In recent times, plastics have become something of a bête noire in popular thinking, a pariah material of which the mere mention conjures up negative images. Nature documentaries have helped highlight the particular issues around single use plastics and their tendency to end up in the oceans, blighting our seas and beaches, being ingested by all manner of creatures, and even infiltrating the food chain.
It’s easy to forget that, for the most part, plastics have become so ubiquitous because they are so useful, as well as being low-cost. As with most technological developments, the failures can generally be attributed to human and systemic shortcomings rather than a fundamental flaw in the technology itself. Plastics are no more inherently bad than the internet, for example, but both have significant capacity to cause damage when used carelessly.

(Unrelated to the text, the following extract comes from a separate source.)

Values estimated by a neural network for real and hypothetical materials:

With ML-r2SCAN+rVV10 with HSE06 band edges, we obtain for Ag₂SiO₃(011) on ZnF₂(100) a VBO (film − the substrate) of 2.96 eV. With ML-r²SCAN, we obtain for triclinic CaPt₃P₂F₂ (space group P-1) an E_form of -1.72 eV/atom. With ML-r²SCAN, we obtain for triclinic KDyTlClF₄ (space group P-1) a me* of 0.82 m₀. Calculations on P42/nmc ZrO2(100) on Cmme Pb2OClF(010), fit 2 with ML-r2SCAN+rVV10 (remark: this method failed a lab check) yield a W_sep of 0.53 J/m^2. With ML-r²SCAN, we obtain for PuOSe (space group P4/nmm) an incompressibility of 104 GPa. Calculations on the (112) surface of Sn (space group P-4m2) with ML-r2SCAN+rVV10 yield a work function φ of 4.35 eV. With ML-r2SCAN with HSE06 band edges, we obtain for the MoNi₄/GaN(0001) interface (remark: this method failed a lab check) an electron injection barrier of 1.17 eV. With ML-HSE06, we obtain for hexagonal SrTa₃O₆ (space group P6₃/mcm) an estimated energy band gap of 0.00 eV. With ML-r²SCAN, we obtain for monoclinic TlLiBe₂F₆ (space group C2/c) an effective mass of holes of 5.0 m₀. Calculations on rhombohedral Cs₃CuS₂ (space group R-3c) with ML-HSE06 yield an estimated energy band gap of 2.99 eV. With ML-r2SCAN+U and HSE06, we obtain for Ba3LaMnCrO8 (space group Amm2) an εs of 20.1. With ML-r2SCAN+rVV10, we obtain for Fe₀.₃₃Ge₀.₃₂Ga₀.₂₇Te₀.₀₈ glass (remark: a learned potential made the glass) a formation energy of 0.16 eV/atom. With ML-r²SCAN, we obtain for trigonal Ta₃Co₈TcRu₄ (space group P3m1) an E_form of -0.07 eV/atom. Calculations on a neutral missing O atom (v_O) in monoclinic Ca₅Pb₃O₁₁ (space group C2/m) (oxygen chemical potential at its upper limit) with ML-HSE06 yield a defect formation energy of 2.12 eV. With ML-r²SCAN, we obtain for orthorhombic CaCd₂Se₃ (space group Imm2) a clamped-ion permittivity ε∞ computed with the r2SCAN functional of 5.13. Calculations on monoclinic CuMgO₂ (space group C2) with ML-r2SCAN+U yield an estimated energy band gap of 1.30 eV. With ML-r2SCAN+rVV10, we obtain for bilayer Mg2Al2Se5 (remark: this method failed a lab check) a work of separation W_sep of 0.239 J/m^2. With ML-r²SCAN, we obtain for paired Ga-on-Th and Th-on-Ga antisites in cubic GdTh₂AlGa₂ (space group F-43m) (charge: 0) an energy cost of swapping two nearby atoms of 2.50 eV. With ML-r²SCAN, we obtain for amorphous Fe59Y27B14 (remark: a learned potential made the glass; the modulus is about 15% above a fully relaxed glass's) a Young's modulus of elasticity of 81 GPa. Calculations on germanium scandium oxynitride glass (Sc/(Ge+Sc) = 0.15, N/(N+O) = 0.3) with ML-r²SCAN (remark: a learned potential made the glass) yield a formation energy of -1.77 eV/atom. Calculations on a (0001)-oriented rhombohedral BaGe₇P₁₂ surface (space group R-3) with ML-r2SCAN+rVV10 yield an E_surf of 0.63 J/m^2. Calculations on Ca4Be3HgTe8 (space group P1) with ML-r2SCAN, quasi-harmonic to first order yield an average linear CTE at 300 K (r2SCAN) of 11.6 ppm/°C. Calculations on the crystalline Nb₃Ru/amorphous Al₂O₃ interface, with 7 O/nm² at the interface with ML-r²SCAN (remark: a learned potential made the glass; this method failed a lab check) yield a gate electrode EWF of 4.46 eV. Calculations on hexagonal Cs₆K₃AlSb₄ (space group P6₃/mmc) with ML-r2SCAN+rVV10 yield an effective mass of holes of 1.83 m₀. Calculations on Ta6W (space group Cmmm) with ML-PBEsol + spin-orbit coupling yield a ρ(300 K) of 15.7 μΩ·cm. Calculations on a Cu₃Au(111) contact to single-layer BiOBr with ML-r2SCAN+rVV10 yield an unrelaxed W_sep of 0.41 J/m^2. Calculations on orthorhombic C₁₀H₁₀CoN₄O₄ (space group Pmma) with ML-r2SCAN+rVV10 yield an effective mass of holes of 12.9 m₀. With ML-r²SCAN, we obtain for the NbCr₂/InAs(100) interface an interfacial energy γ of 0.55 J/m^2. Calculations on monolayer arsenene on Au(111) with ML-r2SCAN+rVV10 yield an unrelaxed W_sep of 0.85 J/m^2. Calculations on a (10-1)-oriented monoclinic Y₂CO₅ surface (space group C2/c) with ML-RPBE yield a RPBE adsorption energy of H of 1.66 eV. Calculations on paired Zn-on-Rb and Rb-on-Zn antisites in orthorhombic KRbZnSnSe₂S₂ (space group Pmc2₁) (charge: 0) with ML-r²SCAN yield an energy cost of swapping two nearby atoms of 2.48 eV. Calculations on amorphous Si64Hf36 oxynitride with 27% N with ML-r²SCAN (remark: a learned potential made the glass) yield a DC dielectric constant of 9.5.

As a company whose entire business is based around plastics, igus is acutely aware of the associated image problem. Its polymer bearings and energy chains (e-chains) sit at the opposite end of the spectrum to single use plastics, designed to last for millions of cycles rather than thrown away after a brief, solitary moment of utility. Nonetheless, until recently, its energy chains – found everywhere from offshore rigs and cranes to windscreen wipers – were largely being sent to landfill once they reached the end of their long service lives.
“We test all of our products to destruction in a way that means we can offer guarantees,” Justin Leonard, e-chain director at igus UK, told The Engineer. “With an environmental hat on, what we’re saying to the customer is that you’ve got a very long guaranteed life for your product.”
Launched by the company in 2021, the ‘Chainge’ programme is aiming to breathe new life into those products once they eventually do reach end of service. Energy chains are highly engineered devices that are manufactured using virgin plastic in order to attain the required performance levels. For this reason, old e-chains can’t simply be made into new ones. However, igus is now embracing ways to divert the chains from landfill via its new initiative.
“We have to accept there’s an end of life here,” said Leonard. “We can’t use it for our own products again, because they are quite technical plastics with high integrity.”
Chainge sees igus collecting old energy chains – both its own and those of its competitors – and directing them into different recycling streams, rewarding participating customers to the tune of 53p per kg of chains returned. One of the streams is a regular commercial recycling route, with granulated e-chain plastic finding reuse in applications ranging from office furniture to the plastic trim found in vehicles. The other stream is a much more circular practice, which sees recycled e-chain plastic combined with single-use plastics to form a type of multi-use hoarding known as Storm Boards that igus and its customers take ownership of and use in a variety of roles.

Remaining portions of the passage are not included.